JERUSALEM (Reuters) - An Israeli army veteran from the country's Arab minority has joined Islamic State insurgents in Syria, an Israeli security official said on Sunday, confirming a local media report.
Israel says dozens of Muslim Arab citizens have illegally traveled to Islamic State's Syrian or Iraqi fiefdoms, raising concerns they might return radicalized and trained to carry out armed attacks at home.
Arabs make up 20 percent of Israel's population and are generally exempted from military service while most Jewish citizens are drafted. A few Israeli Arabs volunteer for the army or paramilitary police, however.
Walla News said one of the Islamic State recruits previously served in Israel's Givati infantry brigade, a unit that has often operated in Gaza.

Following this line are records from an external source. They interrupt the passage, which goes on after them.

Relaxed structures: TaCo2

In TaCo2, a fraction x of the Co atoms was replaced by Ni. Every composition used one cell of 6 atoms with 4 of these sites, and the atoms and the lattice relaxed.

Ta2Co3Ni (R-3m), relaxed in PBEsol (our DFT code):
{"group": "R-3m", "cell": {"a": 4.722, "c": 11.431}, "sites": [["Co", "9d", 0, 0.5, 0.5], ["Ni", "3a", 0, 0, 0], ["Ta", "6c", 0, 0, 0.3743]]}

Ta2Co3Ni (R-3m), relaxed in mBEEF (VASP):
{"group": "R-3m", "cell": {"a": 4.706, "c": 11.367}, "sites": [["Co", "9d", 0, 0.5, 0.5], ["Ni", "3a", 0, 0, 0], ["Ta", "6c", 0, 0, 0.3738]]}

Ta2Co3Ni (R-3m), relaxed in HSE06 (our DFT code):
{"group": "R-3m", "cell": {"a": 4.76, "c": 11.357}, "sites": [["Co", "9d", 0, 0.5, 0.5], ["Ni", "3a", 0, 0, 0], ["Ta", "6c", 0, 0, 0.3709]]}

TaCoNi (Imma), relaxed in PBEsol (our DFT code):
{"group": "Imma", "cell": {"a": 4.667, "b": 4.748, "c": 6.677}, "sites": [["Co", "4a", 0, 0, 0], ["Ni", "4c", 0.25, 0.25, 0.25], ["Ta", "4e", 0, 0.25, 0.6239]]}

TaCoNi (Imma), relaxed in revTPSS (VASP):
{"group": "Imma", "cell": {"a": 4.667, "b": 4.753, "c": 6.677}, "sites": [["Co", "4a", 0, 0, 0], ["Ni", "4c", 0.25, 0.25, 0.25], ["Ta", "4e", 0, 0.25, 0.6239]]}

TaCoNi (Imma), relaxed in mBEEF (VASP):
{"group": "Imma", "cell": {"a": 4.638, "b": 4.739, "c": 6.648}, "sites": [["Co", "4a", 0, 0, 0], ["Ni", "4c", 0.25, 0.25, 0.25], ["Ta", "4e", 0, 0.25, 0.6232]]}

TaCoNi (Imma), relaxed in HSE06 (our DFT code):
{"group": "Imma", "cell": {"a": 4.636, "b": 4.805, "c": 6.706}, "sites": [["Co", "4a", 0, 0, 0], ["Ni", "4c", 0.25, 0.25, 0.25], ["Ta", "4e", 0, 0.25, 0.6202]]}

Ta2CoNi3 (R-3m), relaxed in PBEsol (our DFT code):
{"group": "R-3m", "cell": {"a": 4.705, "c": 11.644}, "sites": [["Co", "3b", 0, 0, 0.5], ["Ni", "9e", 0, 0.5, 0], ["Ta", "6c", 0, 0, 0.1252]]}

Ta2CoNi3 (R-3m), relaxed in mBEEF (VASP):
{"group": "R-3m", "cell": {"a": 4.683, "c": 11.614}, "sites": [["Co", "3b", 0, 0, 0.5], ["Ni", "9e", 0, 0.5, 0], ["Ta", "6c", 0, 0, 0.1254]]}

Ta2CoNi3 (R-3m), relaxed in HSE06 (our DFT code):
{"group": "R-3m", "cell": {"a": 4.711, "c": 11.718}, "sites": [["Co", "3b", 0, 0, 0.5], ["Ni", "9e", 0, 0.5, 0], ["Ta", "6c", 0, 0, 0.1257]]}

TaNi2 (Fd-3m), relaxed in revTPSS (VASP):
{"group": "Fd-3m", "origin": 2, "cell": {"a": 6.689}, "sites": [["Ni", "16d", 0, 0, 0.5], ["Ta", "8a", 0.125, 0.125, 0.125]]}
Relaxed structures: HfZr3O8

In HfZr3O8, every O atom was replaced by S or Se. Each began in the structure of HfZr3O8, and the atoms and the lattice relaxed within its symmetry.

HfZr3Se8 (I-42m), unstable to distortion according to a learned potential, relaxed in PBEsol (GPAW):
{"group": "I-42m", "cell": {"a": 6.488, "c": 13.283}, "sites": [["Hf", "2b", 0, 0, 0.5], ["Se", "8i", 0.2196, 0.2196, 0.8496], ["Se", "8i", 0.2382, 0.2382, 0.6028], ["Zr", "2a", 0, 0, 0], ["Zr", "4d", 0, 0.5, 0.25]]}
Relaxed surfaces of ReOs3 (Pm-3m)

Miller indices refer to the conventional cell with roughly a = 3.8 Å. A slab's termination, or an adsorbate's site, needn't be the most stable one. Unless it was free, the lattice is the bulk crystal's, which may come from another functional.

A (111) slab (21 Os and 7 Re atoms), relaxed in r2SCAN:
28
Lattice="5.4378 0 0 2.7189 4.7093 0 0 0 27.8398" pbc="T T F"
Os 4.095 2.364 7.343
Os 6.78 2.364 7.343
Os 5.438 4.69 7.343
Re 0 0 7.355
Os 1.342 0.775 9.446
Os 4.096 0.775 9.446
Re 5.438 3.14 9.415
Os 2.719 3.16 9.446
Re 2.719 1.57 11.733
Os 5.438 1.561 11.715
Os 4.071 3.929 11.715
Os 6.805 3.929 11.715
Re 0 0 13.92
Os 2.719 0 13.92
Os 1.359 2.355 13.92
Os 4.078 2.355 13.92
Os 1.352 0.78 16.125
Os 4.086 0.78 16.125
Os 2.719 3.148 16.125
Re 5.438 3.14 16.107
Os 5.438 1.549 18.394
Re 2.719 1.57 18.425
Os 4.061 3.935 18.394
Os 6.815 3.935 18.394
Re 0 0 20.484
Os 2.719 0.02 20.497
Os 1.376 2.345 20.497
Os 4.061 2.345 20.497

A (221) slab (48 Os and 16 Re atoms), relaxed in r2SCAN:
64
Lattice="5.4378 0 0 0 16.3133 0 0 0 24.7736" pbc="T T F"
Os 1.383 1.272 7.398
Os 4.054 1.272 7.398
Re 0 7.126 8.024
Os 2.719 7.159 8.003
Os 0 15.411 8.011
Re 2.719 15.447 8.017
Os 1.372 5.019 8.634
Os 4.066 5.019 8.634
Os 1.338 13.158 8.623
Os 4.1 13.158 8.623
Re 2.719 2.681 9.108
Os 0 2.737 9.17
Os 2.719 10.905 9.286
Re 0 10.962 9.259
Os 1.357 8.635 9.721
Os 4.081 8.635 9.721
Os 1.376 0.43 9.814
Os 4.061 0.43 9.814
Os 0 6.355 10.404
Re 2.719 6.369 10.405
Re 0 14.464 10.431
Os 2.719 14.512 10.451
Os 1.338 4.095 11.147
Os 4.099 4.095 11.147
Os 1.337 12.223 11.075
Os 4.101 12.223 11.075
Os 2.719 1.828 11.701
Re 0 1.886 11.706
Re 2.719 9.908 11.666
Os 0 9.959 11.704
Os 1.359 7.721 12.354
Os 4.079 7.721 12.354
Os 1.359 15.842 12.42
Os 4.079 15.842 12.42
Re 0 5.364 13.067
Os 2.719 5.422 13.072
Os 0 13.605 13.07
Re 2.719 13.656 13.108
Os 1.338 3.156 13.627
Os 4.099 3.156 13.627
Os 1.337 11.341 13.699
Os 4.101 11.341 13.699
Re 0 9.1 14.343
Os 2.719 9.052 14.322
Os 0 0.895 14.369
Re 2.719 0.881 14.369
Os 1.376 6.82 14.959
Os 4.061 6.82 14.959
Os 1.357 14.929 15.053
Os 4.081 14.929 15.053
Re 0 12.602 15.515
Os 2.719 12.659 15.488
Os 0 4.514 15.604
Re 2.719 4.569 15.666
Os 1.372 2.231 16.139
Os 4.066 2.231 16.139
Os 1.338 10.405 16.15
Os 4.1 10.405 16.15
Re 0 0.124 16.75
Os 2.719 0.091 16.771
Re 2.719 8.117 16.756
Os 0 8.153 16.762
Os 1.383 5.978 17.375
Os 4.054 5.978 17.375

Walla did not name the man or provide details on when he left for Syria, saying only that he was a Muslim from a village in northern Israel, was estranged from his family and would have been discharged from the army in January 2014.
Asked about the report, an Israeli security official told Reuters: "We are familiar with this case." The official did not elaborate.
Israel has been cracking down on suspected Islamic State sympathizers in its Arab communities and among Palestinians in the occupied West Bank. The ultra-violent jihadi group also has a presence in the neighboring Gaza Strip and Egyptian Sinai.
Israeli concerns were raised in October after two videos surfaced in which militants identifying themselves as Islamic State members and speaking Arabic-accented Hebrew threatened to attack the country.